Question about data ratio

openlm-research / open_llama

OpenLLaMA, a permissively licensed open source reproduction of Meta AI’s LLaMA 7B trained on the RedPajama dataset

Apache License 2.0

7.27k stars 370 forks source link

Question about data ratio #84

Closed siriusctrl closed 11 months ago

siriusctrl commented 11 months ago

Hi there, thanks for the amazing work. Do you mind sharing the data ratio (like XGen) for reproducing the pre-training results?

itsliupeng commented 11 months ago

I suppose it's similar to the use of LLama thesis, isn't it?

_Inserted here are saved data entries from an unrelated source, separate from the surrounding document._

{"formula": "C₂₈H₁₂F₄N₄O₂S₂", "sg": "P1̄", "xc": "r²SCAN+D3(BJ)-ATM", "remark": "doubtful", "me* [m0]": 1.91}
{"formula": "Hg2InBi5", "sg": "Cm", "xc": "LDA", "remark": "doubtful: it relaxed to a cell whose proportions differ from the given one's by over 8%", "calculated electronic band gap [eV]": 0.0}
{"formula": "CoPdSn6", "sg": "R-3", "case": "on the lattice of CoCuSn6", "xc": "SevenNet-0 (machine-learned potential)", "stiffness matrix element C11 [GPa]": 86.06, "stiffness matrix element C12 [GPa]": 69.79, "stiffness matrix element C13 [GPa]": 60.17, "stiffness matrix element C33 [GPa]": 78.60, "stiffness matrix element C44 [GPa]": 0.75}
{"formula": "Zr₂HfS₂Se₄", "sg": "P3m1", "case": "under biaxial strain of -0.75% in the (0001) plane", "xc": "r²SCAN+rVV10", "absorption edge at α = 10 μm⁻¹ [eV]": 1.609, "reflectance at 589 nm [%]": 43.11, "real part of the complex refractive index at 589 nm": 3.831, "extinction coefficient at 589 nm": 1.897, "real part of the complex refractive index at 193 nm": 1.917, "extinction coefficient at 193 nm": 2.141}
{"formula": "PbGe6Se3Te4", "sg": "R3m", "xc": "optB88-vdW", "hole eff. mass (directional harmonic avg.) [m0]": 0.487}
{"formula": "Cd₂AlIn₃Se₈", "sg": "R3̄m", "xc": "PBEsol+D3(BJ)", "remark": "doubtful: it includes the strain energy of another functional's geometry", "enthalpy of formation [eV/atom]": -0.5}
{"formula": "Cd₆HgTe₇", "sg": "R3m", "xc": "PBEsol", "enthalpy of formation [eV/atom]": -0.3}
{"formula": "Ca6SO2Br6", "sg": "P-31m", "xc": "HSE06+D3(BJ)", "calculated minimum vertical band gap [eV]": 4.879, "hole eff. mass (directional harmonic avg.) [m0]": 0.910, "modulus of rigidity (Hill average) [GPa]": 15.78, "aggregate Young's modulus Y (VRH) [GPa]": 40.62, "stiffness matrix element C11 [GPa]": 73.70, "stiffness matrix element C12 [GPa]": 27.80}
{"formula": "famatinite-type Cu₃AsSe₄", "case": "under biaxial strain of +1.5% in the (110) plane", "xc": "MACE-MPA-0 (machine-learned potential)", "strain-induced change in total energy [meV/atom]": 2.342, "mean in-plane stress σ∥ (positive = tensile) [GPa]": 1.114}
{"formula": "Hf4CoNi3Ge4", "sg": "I-42m", "case": "+2% biaxial strain in the (001) plane", "xc": "HSE06", "calculated electronic band gap [eV]": 0.0}
{"formula": "ZrTe5", "sg": "Cmcm", "case": "-0.75% uniaxial strain along [001]", "xc": "revPBE0", "calculated electronic band gap [eV]": 0.5, "experiment": "ZrTe5 (Cmcm): optical gap 0.03 eV (single crystal, 3e+16 carriers per cm³, low-carrier sample A, absorption onset well above the 6 meV band gap, optical conductivity)"}
{"formula": "La₂Cu₃ZnSn₄", "sg": "P4̄m2", "case": "under biaxial strain of +1.5% in the (001) plane", "xc": "r²SCAN", "DOS near EF (about ±0.2 eV) [states/eV per atom]": 0.266, "strain-induced change in total energy [meV/atom]": 3.311, "mean in-plane stress σ∥ (positive = tensile) [GPa]": 1.695}
{"formula": "Sc₃In₃Sb₂Se₄", "sg": "P1̄", "xc": "PET-OMat-S (machine-learned potential)", "remark": "without LO-TO splitting", "ω_max(Γ) [cm^-1]": 231}
{"formula": "Ga2Al2N3P", "sg": "Cm", "xc": "PET-OMat-S (machine-learned potential)", "bulk modulus K [GPa]": 131}
{"formula": "Fe₂MnPt", "sg": "Fm3̄m", "xc": "MS-PBEl", "DOS near EF (about ±0.2 eV) [states/eV per atom]": 0.757, "mean magnitude of the group velocity on the Fermi surface [10⁵ m/s]": 3.238, "electron spin polarization in an energy window around EF [%]": -57.80, "max. atomic spin moment ms [Bohr magnetons]": 3.233}
{"formula": "Au₂PSe", "sg": "R3̄m", "xc": "r²SCAN", "atomic volume [Å³ per atom]": 19}
{"formula": "BaSbO₃", "sg": "C2/m", "xc": "r²SCAN", "remark": "doubtful", "me* [m0]": 0.27}
{"formula": "TiHfN₂", "sg": "R3̄m", "case": "under 4 GPa", "xc": "r²SCAN", "volumetric strain [%]": -1.392}
{"formula": "Pb₃Sc₂Cr₂As₂O₅", "sg": "I4/mmm", "xc": "HSE06", "calculated electronic band gap [eV]": 0.0}
{"formula": "Sc₂Cu₂Al₂InSn", "sg": "Cmmm", "xc": "HSE06", "enthalpy of formation [eV/atom]": -0.4}
{"formula": "Fe₂Mn", "sg": "P3̄m1", "xc": "r²SCAN", "remark": "doubtful", "enthalpy of formation [eV/atom]": 0.1}
{"formula": "RhNi₂Cu₂Al₅", "sg": "P4mm", "case": "under biaxial strain of -0.5% in the (001) plane", "xc": "r²SCAN", "DOS near EF (about ±0.2 eV) [states/eV per atom]": 0.323, "strain-induced change in total energy [meV/atom]": 0.303, "mean in-plane stress σ∥ (positive = tensile) [GPa]": -0.965}
{"formula": "Mg₄NiSTe₄", "sg": "I4̄", "xc": "mBEEF", "remark": "doubtful: it includes the strain energy of another functional's geometry", "enthalpy of formation [eV/atom]": -0.9}
{"formula": "Nb₅Pb", "sg": "Cmmm", "xc": "PET-MAD-S 1.6 (machine-learned potential)", "enthalpy of formation [eV/atom]": 0.1}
Computed values

r2SCAN gives substitutional indium on the zinc site (next to 4 S) in Mg2 S3 Se1 Zn2 in No. 160 (site fraction 1/8) (remark: doubtful: the moment doesn't fit the electron count, so bands are partly filled on this k-mesh) a net spin moment of the cell of 0.706 μB and a largest spin moment on one atom of 0.154 μB.
HLE16 predicts that Sb substituting for Te (site 1 of 4) in In8Te4Se3S in P3m1 (1 in 12) (remark: doubtful: the moment doesn't fit the electron count, so bands are partly filled on this k-mesh) has a net spin moment of the cell of 0.640 μB and a largest spin moment on one atom of 0.065 μB.
PBEsol predicts that substitutional bismuth on the germanium site in CaGeO3 perovskite in No. 62 (site fraction 1/8) has a net spin moment of the cell of 0.996 μB and a largest spin moment on one atom of 0.142 μB.
r2SCAN predicts that substitutional nitrogen on the oxygen site (next to 3 Mg and 3 Zn) in magnesium zinc oxide (MgZn3O4) in No. 11 (site fraction 1/16) has a net spin moment of the cell of 1 μB and a largest spin moment on one atom of 0.470 μB.
LDA gives substitutional bismuth on the tin site in thallium tin chloride (TlSnCl3) in No. 161 (site fraction 1/6) (remark: doubtful: the moment doesn't fit the electron count, so bands are partly filled on this k-mesh) a net spin moment of the cell of 0.556 μB and a largest spin moment on one atom of 0.351 μB.
PBEsol predicts that substitutional rhodium on the zinc site in Ag2 O4 Si1 Zn1 in No. 7 (site fraction 1/4) has a net spin moment of the cell of 2.926 μB.
r2SCAN predicts that substitutional carbon on the nitrogen site (4-fold site) in La1 N2 O1 Ta1 in No. 11 (site fraction 1/12) has a net spin moment of the cell of 1 μB and a largest spin moment on one atom of 0.475 μB.
vdW-DF-cx gives substitutional nickel on the indium site in a sheet of indium gallium telluride (InGaTe2) (site fraction 1/9) (remark: doubtful: the moment doesn't fit the electron count, so bands are partly filled on this k-mesh) a net spin moment of the cell of 1.48 μB and a largest spin moment on one atom of 0.747 μB.
PBEsol predicts that substitutional palladium on the nickel site in wolframite-type NiMoO4 (site fraction 1/4) (remark: doubtful: the moment doesn't fit the electron count, so bands are partly filled on this k-mesh) has a net spin moment of the cell of 4.284 μB and a largest spin moment on one atom of 1.363 μB.
PBEsol+D3(BJ) gives a neutral Ba vacancy (site 2 of 2) in BaBiO3 in R3 (30-atom cell) (remark: doubtful) a net spin moment of the cell of 0.250 μB and a largest spin moment on one atom of 0.039 μB.
PBEsol predicts that substitutional selenium on the nitrogen site (next to 1 C) in alpha-CoC4N6 (site fraction 1/24) has a net spin moment of the cell of 5 μB and a largest spin moment on one atom of 1.451 μB.
rVV10 gives neutral lithium in an interstitial position in S5 Se5 Sn4 V1 in No. 156 (calculated in a cell of 45 atoms) (remark: doubtful: the cells may differ in a second way, such as a distortion that only some of them made, so their differences needn't come from the stated change) a net spin moment of the cell of 3.306 μB and a largest spin moment on one atom of 1.501 μB.
rMS-RPBEl gives a neutral aluminum-on-arsenic antisite (site 2 of 4) in Al3 As4 In4 Sb3 in No. 8 (calculated in a cell of 42 atoms) (remark: doubtful: the moment doesn't fit the electron count, so bands are partly filled on this k-mesh) a net spin moment of the cell of 1.022 μB and a largest spin moment on one atom of 0.065 μB.
r2SCAN+D3(BJ) predicts that a neutral phosphorus vacancy in H1 Mg1 Na3 O8 P2 in No. 2 (calculated in a cell of 45 atoms) has a net spin moment of the cell of 1 μB and a largest spin moment on one atom of 0.841 μB.
LDA predicts that a neutral indium-on-sulfur antisite in Ga3 In1 S1 Te3 in No. 156 (calculated in a cell of 32 atoms) (remark: doubtful: the moment doesn't fit the electron count, so bands are partly filled on this k-mesh) has a net spin moment of the cell of 0.774 μB and a largest spin moment on one atom of 0.199 μB.
optB86b-vdW predicts that Cd substituting for Ti in tetragonal SrTiO3 in I4/mcm (1 in 8) (remark: doubtful: the moment doesn't fit the electron count, so bands are partly filled on this k-mesh) has a net spin moment of the cell of 0.862 μB and a largest spin moment on one atom of 0.045 μB.
r2SCAN predicts that neutral hydrogen in an interstitial position in lithium calcium hafnium fluoride (Li2CaHfF8) in No. 82 (calculated in a cell of 24 atoms) has a net spin moment of the cell of 1 μB and a largest spin moment on one atom of 0.720 μB.
DSH predicts that substitutional mercury on the gallium site in barium indium gallium oxide (Ba2InGaO5) in No. 46 (site fraction 1/4) (remark: doubtful) has a net spin moment of the cell of 1 μB.
r2SCAN predicts that a neutral aluminum vacancy (site 3 of 3) in scandium aluminum nitride (Sc4Al3N7) in No. 8 (calculated in a cell of 42 atoms) (remark: doubtful: the moment doesn't fit the electron count, so bands are partly filled on this k-mesh) has a net spin moment of the cell of 1.518 μB and a largest spin moment on one atom of 0.387 μB.
BEEF-vdW predicts that substitutional titanium on the indium site (site 2 of 2) in ε-InSe (site fraction 1/16) has a net spin moment of the cell of 0.985 μB and a largest spin moment on one atom of 0.745 μB.
LDA gives a neutral silver vacancy (site 2 of 2) in Ag2 Br6 Na1 Sb1 in No. 146 (calculated in a cell of 30 atoms) (remark: doubtful: the moment doesn't fit the electron count, so bands are partly filled on this k-mesh) a net spin moment of the cell of 0.765 μB and a largest spin moment on one atom of 0.080 μB.
PBEsol gives Ge substituting for In (next to 3 As and 1 P) in In2Al4P3As3 in P3m1 (1 in 8) (remark: doubtful: the moment doesn't fit the electron count, so bands are partly filled on this k-mesh) a net spin moment of the cell of 0.556 μB and a largest spin moment on one atom of 0.069 μB.
PBEsol predicts that Br substituting for O (next to 1 Fe) in K2NaFeO3 in Cmme (1 in 12) has a net spin moment of the cell of 1 μB and a largest spin moment on one atom of 3.391 μB.
PBEsol gives a neutral cobalt vacancy in sodium gold cobalt oxide (Na2AuCoO4) in No. 38 (calculated in a cell of 32 atoms) (remark: not the ground state) a net spin moment of the cell of 7 μB and a largest spin moment on one atom of 1.703 μB.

siriusctrl commented 11 months ago

I suppose it's similar to the use of LLama thesis, isn't it?

Thanks for sharing, quoting from the README

is trained on a mixture of Falcon refined-web dataset, mixed with the starcoder dataset, and the wikipedia, arxiv and books and stackexchange from RedPajama.

Just want to be clear, we are using random samples from Falcon refined-web dataset to replace CC+C4, and starcoder to replace Github. But how the sampling prop changed in this case as the released version of falcon refined web is actually small in size compare to what used in Llama? Can I assume that OpenLlama go through Falcon dataset with larger epochs?

young-geng commented 11 months ago

For the v1 model, we simply combined the partitions of RedPajama. We did not oversample any partitions. For the v2 model, we simply replaced the CC part of RedPajama with Falcon refined-web and the GitHub part with StarCoder data. We also didn't use any oversampling for the v2 model. So in short, for both the v1 and v2 models, we never train for more than 1 epoch on any subsets.

itsliupeng commented 11 months ago

Thank you for your response. However, after using the OpenLlama tokenizer on the public Falcon dataset, I only obtained 575B tokens. If I just train for one epoch, I can't achieve a total of 1TB tokens.

young-geng commented 11 months ago

Thank you for your response. However, after using the OpenLlama tokenizer on the public Falcon dataset, I only obtained 575B tokens. If I just train for one epoch, I can't achieve a total of 1TB tokens.

That's why we have the wiki, books, arxiv, stackexchange from RedPajama and StarCoder data in v2.

itsliupeng commented 11 months ago

Thank you for your response. However, after using the OpenLlama tokenizer on the public Falcon dataset, I only obtained 575B tokens. If I just train for one epoch, I can't achieve a total of 1TB tokens.

That's why we have the wiki, books, arxiv, stackexchange from RedPajama and StarCoder data in v2.

In the RedPajama dataset, the content from Wiki, books, arXiv, and StackExchange is quite limited. Hence, did you utilize the entire StarCoder dataset instead of just the 4.5% as mentioned in the Llama paper?"

young-geng commented 11 months ago

We used the entire starcoder dataset. Everything was trained for 1 epoch.

itsliupeng commented 11 months ago

Thanks, i see.